3. TIC results which are not sufficiently above the level in the blank should not be reported.
(Dilutions and sample size must be taken into account when comparing the amounts present
in blanks and samples.)
4. When a compound is not found in any blanks, but is a suspected artifact of common
laboratory contamination, the result may be qualified as unusable (R).
5. In deciding whether a library search result for a TIC represents a reasonable identification,
professional judgment must be exercised. If there is more than one possible match, the
result may be reported as "either compound X or compound Y." If there is a lack of isomer
specificity, the TIC result may be changed to a non-specific isomer result (e.g., 1,3,5-
trimethyl benzene to trimethyl benzene isomer) or to a compound class (e.g., 2-methyl, 3-
ethyl benzene to substituted aromatic compound).
6. The reviewer may elect to report all similar isomers as a total. All alkanes may be
summarized and reported as total hydrocarbons (e.g., alkane series C5-C9). Reporting an
alkane series counts only as one of the 30 most intense non-target semi-volatile compounds.
7. Other case factors may influence TIC judgments. If a sample TIC match is poor but other
samples have a TIC with a good library match, similar relative retention time, and the same
ions, identification information may be inferred from the other sample TIC results.
8. Physical constants, such as boiling point, may be factored into professional judgment of TIC
results.
9. Any changes made to the reported data or any concerns regarding TIC identifications should
be indicated in the data review narrative.

• _What this task involves_
Decide whether each of these statements agrees with the text on TIC results above. For each one, reply yes or no and quote the exact words of the text that decide it.
1. A result with more than one possible match may be reported as one compound or another.
2. Each alkane in a reported series counts separately toward the 30 most intense non-target semi-volatile compounds.
3. Boiling point may play a part in professional judgment of TIC results.

• _Input data_
DFT results

Task: estimate the r2SCAN meta-GGA result for the (103) surface of Er$_{2}$B$_{4}$C (space group Immm, No. 71).
Answer: surface energy 2.07 J/m2

Q: What does r2SCAN meta-GGA give for Ca$_{2}$Pt$_{3}$Ga (space group R-3m, No. 166)?
A: The density is 11.00 g/cm³, the energy above competing phases is -19 meV/atom, the cohesive energy is 5.06 eV/atom and the states at Fermi level is 0.38 per eV per atom.

Experimentally, TiO2 (P42/mnm) has a Young's modulus of 285.1 GPa (Hill average of measured elastic constants). Experimentally, TiO2 (phase not stated) has a shear modulus of 113 GPa (polycrystal, 298 K).
Q: What does r2SCAN+rVV10 give for ramsdellite TiO2 (space group Pnma)?
A: The shear modulus is 62 GPa and the Young's modulus is 152 GPa.

Task: estimate the r2SCAN meta-GGA result for ThPd$_{5}$Al$_{2}$ (space group I4/mmm, No. 139).
Answer: bulk modulus 154 GPa

Task: estimate the HSE06 with spin-orbit coupling where it matters, at 300 K result for Ho$_{3}$TaO$_{7}$ (space group C222$_{1}$, No. 20) (remark: without spin-orbit coupling).
Answer: density-of-states mass of the electrons in HSE06 1.56 mₑ

Q: What does HSE06 hybrid DFT give for La$_{4}$Al$_{6}$O$_{15}$ (space group C2/c, No. 15)?
A: The volume is 13.6 Å³/atom.

Q: What does r2SCAN meta-GGA give for ZnZrNb$_{2}$O$_{8}$ (space group P2, No. 3)?
A: The bulk modulus is 161 GPa.

Q: What does r2SCAN meta-GGA give for Zr$_{3}$AlC$_{2}$ MAX phase (space group P6$_{3}$/mmc, No. 194)?
A: The shear modulus is 113 GPa and the Young's modulus is 271 GPa.

Q: What does HSE06 hybrid DFT give for MgB$_{7}$ (space group Imma, No. 74)?
A: The computed least direct gap is 2.48 eV.

Measurements on Tl2HgSnTe4 (I-42m) find a volume of 31.54 Å³/atom (175 K, diffraction).
Task: estimate the HSE06 hybrid DFT result for Tl2HgSnTe4 (space group I-42m).
Answer: volume 33.9 Å³/atom

Task: estimate the r2SCAN+rVV10 result for TlAuBr4 (space group C2/c).
Answer: shear modulus 6 GPa and Young's modulus 16 GPa

Q: What does r2SCAN meta-GGA give for PuReB$_{2}$ (space group Pnma, No. 62)?
A: The volume is 12.7 Å³/atom.

Q: What does r2SCAN+rVV10 give for LiSr$_{8}$Mn$_{15}$Sb$_{16}$ (space group Cm, No. 8)?
A: The density is 5.20 g/cm³, the energy above competing phases is 5 meV/atom, the cohesive energy is 3.52 eV/atom and the states at Fermi level is 0.14 per eV per atom.

Task: estimate the r2SCAN meta-GGA result for a neutral O-site vacancy (v$_{O}$) in VMoO$_{2}$ (space group R-3m, No. 166) (O-rich conditions).
Answer: formation energy 2.43 eV

Q: What does r2SCAN meta-GGA give for the (021) surface of LaGe (space group Cmcm, No. 63) (remark: on (021), with the saddle 0.06 eV below the gas)?
A: The barrier to splitting gaseous NH3 in r2SCAN is 0.00 eV.

Task: estimate the r2SCAN meta-GGA result for Co in an interstitial position (Co$_{i}$) in InGaO$_{2}$ (space group R-3m, No. 166) (remark: may include the filling of a band).
Answer: binding energy of one added Co atom -2.22 eV

In experiments on BaCeO3 (Pnma), the volume is 16.92 Å³/atom (diffraction).
Task: estimate the r2SCAN meta-GGA result for orthorhombic perovskite BaCeO$_{3}$ (space group Pnma, No. 62).
Answer: volume 17.1 Å³/atom

Q: What does RPBE give for the (110) surface of Fe7Co (space group Im-3m)?
A: The adsorption energy of O by RPBE is -0.67 eV, the adsorption energy of C by RPBE is 1.26 eV and the adsorption energy of C less that of O by RPBE is 1.928 eV.

Q: What does r2SCAN+rVV10 give for the (42-1) surface of Ba$_{2}$Zr$_{3}$S$_{8}$ (space group C2/m, No. 12)?
A: The surface energy is 0.57 J/m2.

In the lab, InTe (Fm-3m) shows a volume of 29.22 Å³/atom (diffraction).
Q: What does HSEsol give for InTe (space group I4/mcm, No. 140)?
A: The volume is 31.2 Å³/atom.

Task: estimate the r2SCAN meta-GGA result for Zr$_{10}$Ir$_{3}$Pt$_{3}$ (space group P-62m, No. 189).
Answer: elongation of the equilibrium shape 1, flatness of the equilibrium shape 1.19, share of the equilibrium shape on its main form of face 24 %, mean surface energy of the equilibrium shape 1.827 J/m², formation energy of a 5 nm particle -0.583 eV per atom and sphericity of the equilibrium shape 0.97

Task: estimate the r2SCAN+U result for the (11-1) surface of Mn$_{16}$TiSi$_{15}$O$_{48}$ (space group P1, No. 1).
Answer: surface energy 0.85 J/m2

Q: What does the study of doping limits (r2SCAN+rVV10, against HSE06's band edges) give for Mg2CdZn2S5 (space group Cm)?
A: The p-type doping limit above the valence-band top is 0.14 eV, the n-type doping limit below the conduction-band bottom is 0.20 eV and the higher doping limit is 0.20 eV.

Q: What does r2SCAN+rVV10 give for Li$_{2}$Sn$_{2}$Se$_{3}$ (space group P2$_{1}$/c, No. 14)?
A: The formation energy is -0.80 eV/atom.

Task: estimate the r2SCAN meta-GGA result for Tc3Ni (space group Pm-3m).
Answer: surface energy of the lowest termination of the easiest face 2.42 J/m² and work function of the lowest termination of the easiest face 5.18 eV

Q: What does r2SCAN meta-GGA give for Ir$_{16}$Si$_{15}$P (space group Cm, No. 8)?
A: The formation energy is -0.72 eV/atom.

Task: estimate the RPBE result for the (131) surface of ZrGa2-type TiAl$_{2}$.
Answer: adsorption energy of H by RPBE -0.62 eV, adsorption energy of OH by RPBE -1.29 eV and adsorption energy of H less that of OH by RPBE 0.67 eV

Q: What does r2SCAN meta-GGA give for Ba$_{2}$Sn (space group Pnma, No. 62)?
A: The volume is 44.4 Å³/atom.

Task: estimate the r2SCAN meta-GGA result for SrMg$_{4}$Zn (space group Pmma, No. 51).
Answer: volume 25.5 Å³/atom

Task: estimate the r2SCAN meta-GGA result for the (110) surface of Hf$_{5}$CrSb$_{2}$ (space group I4/mcm, No. 140).
Answer: work function 3.99 eV

Q: What does r2SCAN meta-GGA give for the (-111) surface of Nb48InSi15 (space group P1)?
A: The surface energy is 2.39 J/m2.

Task: estimate the r2SCAN meta-GGA result for Ga$_{2}$GeTe (space group I-42d, No. 122).
Answer: volume 26.5 Å³/atom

• _Solution_
1. Yes: "If there is more than one possible match, the result may be reported as "either compound X or compound Y.""
2. No: "Reporting an alkane series counts only as one of the 30 most intense non-target semi-volatile compounds."
3. Yes: "Physical constants, such as boiling point, may be factored into professional judgment of TIC results."